She was the cutest little three-month-old baby girl we had ever seen. The answer to our prayers. The nuns brought her to us, all dressed in a tiny German lederhosen outfit. This was the first time we saw our little girl and was the day we happily took her home.
Adoption laws in Germany, where my husband was serving as a pilot in the US Air Force, had changed since adopting our first child, a little boy, fifteen months earlier. The new law required that we wait until the baby was three months old before she could be adopted. Since her birth she had been in a Catholic orphanage waiting out the law. We can only imagine how difficult all of this was for our little girl. For three months she did not have the loving care of devoted parents, and then suddenly she was thrust into the arms of strangers. Oh, how we wish we could have adopted her at birth. It would have made such a difference.

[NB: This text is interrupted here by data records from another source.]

First-principles data

lanthanum dititanate pyrochlore (ion: O, by: vacancy) was studied in the learned potential PET-MAD (on structures that it relaxed and DFT didn't), where its migration barrier for O by vacancies, by a learned potential equals 0.37 eV and its migration barrier for O by vacancies in all three directions, by a learned potential equals 0.37 eV.
rhombohedral lead uranate (space group R$\bar{3}$m) (ion: O, by: vacancy) was studied in the learned potential PET-OMat (on structures that it relaxed and DFT didn't), where its migration barrier for O by vacancies, by a learned potential equals 0.03 eV and its migration barrier for O by vacancies in all three directions, by a learned potential equals 2.19 eV.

Task: estimate the GGA-PBEsol result for a VPd5(010) slab [Cmmm, no. 65] (t_film = 11.4 Å).
Answer: magnetization M 0.1 Bohr magnetons per atom

Q: What does HSE06 give for the (11-20) surface of Li4SrBi2 [R-3m] (4.8 Å film)?
A: The valence band maximum below the vacuum level is 3.7 eV.

Task: estimate the SevenNet-0 (machine-learned potential) result for a FeCo4Ni7(001) slab [P-1, no. 2] (t_film = 6.0 Å).
Answer: surface energy per unit area 1.8 J/m^2

Task: estimate the GGA-PBEsol result for a Co4Pt3Ni(010) slab [Immm, no. 71] (t_film = 9.3 Å).
Answer: work function φ 5.2 eV

Task: estimate the HLE16 result for a FrKCl2(11-20) slab [R-3m, no. 166] (t_film = 7.0 Å).
Answer: computed energy gap 5.1 eV

Q: What does HSE03 give for a neutral W vacancy (next to 6 Nb and 2 W) in Nb3W5 [Im-3m] (32-atom cell)?
A: The mean density of states in a window of roughly ±0.4 eV centred on EF is 0.561 states/eV per atom.

Q: What does GGA-PBEsol give for the (100) surface of In2AlN2As [Imm2] (5.5 Å film)?
A: The surface energy per unit area is 1.1 J/m^2.

Task: estimate the SevenNet-0 (machine-learned potential) result for copper incorporated on the aluminum sublattice in TaCo2Al [Fm-3m, no. 225] (substituted fraction x = 1/8).
Answer: substitutional energy 1.7 eV

Task: estimate the rVV10 result for AsP5Te6 [Cm, no. 8].
Answer: atomic volume 26 Å³ per atom

Q: What does r²SCAN give for the (100) surface of WV2O6 [P42/mnm] (7.0 Å film)?
A: The average nearest-neighbour interatomic distance is 1.858 Å, the vertical distance between the film's topmost and bottommost nuclei is 6.716 Å and the shortest interatomic distance is 1.803 Å.

Task: estimate the GAM result for a (010) thin film of Ba2PtAuAl4 (thickness ≈ 8 Å, indices referred to the ordered cell).
Answer: mean density of states in a window of roughly ±0.2 eV centred on EF 0.516 states/eV per atom

Q: What does WC give for Mg3Y3CuGe2 [P-62m, no. 189] (remark: doubtful)?
A: The mean density of states in a window of roughly ±0.2 eV centred on EF is 0.291 states/eV per atom.

Q: What does GGA-PBEsol give for zinc incorporated on the gallium sublattice (site 2 of 3) in In3Ga3PAs5 [Cm, no. 8] (substituted fraction x = 1/9) (remark: doubtful)?
A: The substitutional energy is 0.6 eV.

Task: estimate the LDA result for Ir2SbAsS2 [P2_1, no. 4] (remark: doubtful).
Answer: conduction-band effective mass 0.47 m_e

Task: estimate the r²SCAN result for a neutral bismuth-site vacancy in Ga2SbBi [P-4m2, no. 115] (32-atom cell, chemical potentials of the pure elements) (remark: doubtful).
Answer: formation enthalpy 2.4 eV

Q: What does r²SCAN give for copper incorporated on the niobium sublattice in lithium niobite [P6_3/mmc, no. 194] (substituted fraction x = 1/8)?
A: The substitutional energy is 5.2 eV.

DFT results

With TPSS, we obtain for magnesium silicon arsenide in Cm, No. 8 (remark: doubtful: it includes the strain energy of another functional's geometry) a formation enthalpy of -0.28 eV atom⁻¹.
With LDA, we obtain for PoGa2S4 in I4/m, No. 87 a formation enthalpy of -0.61 eV atom⁻¹.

Simulation summary

crystal & space group & case & theory & remark & result & experiment \\
\hline
NiPdAg2O4 & P2/m & -1% biaxial strain in the (001) plane & r2SCAN & - & lowest optical phonon frequency at Γ (imaginary shown as negative) 27.57 1/cm & - \\
In3Sn & Pm-3m & - & r2SCAN & - & cell volume per atom 27 Å³/atom & - \\
BaAgI5Br & P1 & - & MS-PBEl & doubtful: the average over energy may be far from the value at the Fermi level itself, and can even change the other way & mean density of states in a window of roughly ±0.2 eV centred on E_F 0.509 states/eV per atom & - \\
austenitic GaMnNi2 & - & - & r2SCAN & - & density ρ 8.378 g/cm3; average nearest-neighbour interatomic distance 2.498 Å; a 5.768 Å; ⟨d⟩ from the Mn site to its 8 NNs 2.498 Å & density 8.14 g/cm³ (L2_1, powder, X-ray density from cell with a = 5.823 A, X-ray diffraction), a = 5.81 Å (cubic Heusler (L21)) \\
SrAl4S7 & C2/c & - & SevenNet-l3i5 (machine-learned potential) & - & E_form -1.3 eV/atom & - \\
AlAs3BGaInN & P1 & - & HSE06 & - & theoretical band-gap energy 1.0 eV & - \\
B19 IrW & Pmma & - & SevenNet-0 (machine-learned potential) & - & lowest optical phonon frequency at Γ (imaginary shown as negative) 65.39 1/cm & - \\
ordered Mg0.5Cd0.5O & R3m & 8 GPa & LDA & - & cell volume per atom 13 Å³/atom & - \\
thortveitite-type indium germanate & - & - & M05 & - & theoretical band-gap energy 4.8 eV & band gap 4.43 eV \\
H2HfTe & R3m & - & r2SCAN & without LO-TO splitting & highest Γ-point phonon frequency 1270 1/cm & - \\
Cu4HfLi & F-43m & - & r2SCAN & - & lowest optical phonon frequency at Γ (imaginary shown as negative) 107.2 1/cm & - \\
PtAu2Zn & I-4m2 & - & r²SCAN+rVV10 & - & mean density of states in a window of roughly ±0.2 eV centred on E_F 0.231 states/eV per atom; mean Fermi speed 11.14 10⁵ m/s & - \\
Br2KLi4N & R-3m & - & OFR2 & doubtful: it includes the strain energy of another functional's geometry & E_form -1.1 eV/atom & - \\
Te (tellurium) & P3121 & 2 GPa & PBEsol & - & Hill shear modulus 29.44 GPa; E_VRH 74.00 GPa; elastic constant C11 74.54 GPa; elastic constant C12 20.14 GPa; elastic constant C13 46.95 GPa; elastic constant C33 109.8 GPa & Te (hexagonal, P3121) at ambient pressure: Young's modulus 41.16 GPa; Te (trigonal, P3121) at ambient pressure: shear modulus 16 GPa, C11 34.4 GPa (single crystal, 298 K), C12 8.6 GPa (adiabatic), C13 25 GPa (single crystal), C33 72.2 GPa (adiabatic) \\
Ni2PdPtSi2 & P4mm & -1.6% [001] uniaxial strain & r2SCAN & - & phonon-limited in-plane resistivity ρ_ab at 300 K 9.832 μΩ·cm; c-axis ρ_e-ph at 300 K 11.98 μΩ·cm; electron-phonon interaction constant lambda 0.125; electron mean free path at 300 K 26.36 nm & - \\
Al3CuNiRu & Amm2 & - & HSE06 & - & theoretical band-gap energy 0.0 eV & - \\
Lu4N3 & I4/mmm & - & PBEsol & - & E_form -1.6 eV/atom & - \\
BaCa2P2 & P-3m1 & +3% uniaxial strain along [11-20], other dimensions held & PBEsol & - & theoretical band-gap energy 1.4 eV & - \\
Ta2CrRu & P4/mmm & - & SevenNet-0 (machine-learned potential) & without LO-TO splitting & highest Γ-point phonon frequency 186 1/cm & - \\
AsKLi2S4 & I-42m & - & PBEsol & - & lowest optical phonon frequency at Γ (imaginary shown as negative) 78.05 1/cm; average ε_∞ 4.619; direction-averaged n(0) 2.149; double refraction (n_e − n_o) -0.004 & - \\
Co2MgMn & P4/mmm & (001) biaxial strain, ε = -2.25% & r²SCAN+rVV10 & - & cell volume per atom 12 Å³/atom & - \\
ordered VS0.5Te1.5 & P-3m1 & - & optPBE-vdW & - & cell volume per atom 25 Å³/atom & - \\
Hg2AtBr3 & Cm & - & PET-MAD-S 1.6+D3(BJ) (machine-learned potential) & - & compression modulus 10 GPa & - \\
TaMoS3Te & P3m1 & +2% biaxial strain in the (0001) plane, other dimensions held & rVV10 & - & spin polarization near the Fermi level 0.55 %; max. atomic spin moment m_s 0.244 μB; elastic strain energy 8.980 meV atom⁻¹; mean in-plane stress σ_∥ (positive = tensile) 3.338 GPa & - \\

DFT results

amorphous InGaZnO4 (cooled at 270 K/ps), Zn atom (bonded to 3 O and 1 H; to 4 O without the defect; 1.97 Å from the defect) at an O vacancy holding one H (charge -1; as H on metal; the missing O was bonded to 1 In, 1 Ga and 2 Zn; nearest metals Ga at 1.9 Å, In at 2.2 Å, Zn at 2.2 Å, Zn at 2.7 Å and Zn at 3.6 Å) | LAK on r2SCAN geometries (remark: such values missed their lab check; a learned potential made the glass; it may ionize in a larger cell; metals trap two of the electrons, and in HSE06 such forms are almost never as stable as charge +1) | ⁶⁷Zn NQCC (C_Q): -34.7 MHz
an O vacancy holding two H in amorphous In-Ga-Zn oxide (In:Ga:Zn = 5:1:6) | r²SCAN (remark: a learned potential made the glass; not checked against measurements) | std. dev. of the lowest single-hop energy barrier over sites, H migration among metal sites, charge state 0: 0.46 eV
Mo(110) (clean surface), Mo(CO)6 adsorbed on a full inhibitor layer of butylphosphonic acid (bound by BuPO3H2 → PC4H10O3* + ½ H2; 5.9 per nm²), less one molecule per cell,, 1.54 nm² supercell | transition-state theory on r2SCAN+rVV10 (remark: not checked against measurements; the reference layer relaxed to a lower form; with estimated vibrations) | log10 of the molecular desorption rate constant in s⁻¹ at 150 °C: 12.5
gallium nitride (GaN), defect pair of substitutional oxygen on the nitrogen site and a gallium vacancy, charge -1, spin 1/2, about C1 symmetry, nucleus: N with 4 Ga at 1.95 to 1.96 Å, 2.98 Å from the atom with the most spin | r2SCAN on HSE06 geometries | ¹⁴N quadrupole coupling constant e²qQ/h: 0.09 MHz | site spin magnetisation (Voronoi-cell integration): 0.040 electrons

When we brought her home we had hearts full of hope that our baby girl would respond to our cuddles and caresses. She resisted. It was all so foreign to her. It felt like a barrier had been raised between her and us, and everyone else who reached out to her. She seemed unable to accept love. We tried our best to give her the affection we knew she must have secretly craved but didn’t know how to receive. It took a long time for us to win her over.
I had fun making cute little dresses for her. She looked adorable in everything. We named her Lynda, which means beautiful. Truly she was exactly that—beautiful. We were the proud parents of two little German babies. We were hoping to adopt one more before returning to the United States, which we did, but that’s a subject for another article.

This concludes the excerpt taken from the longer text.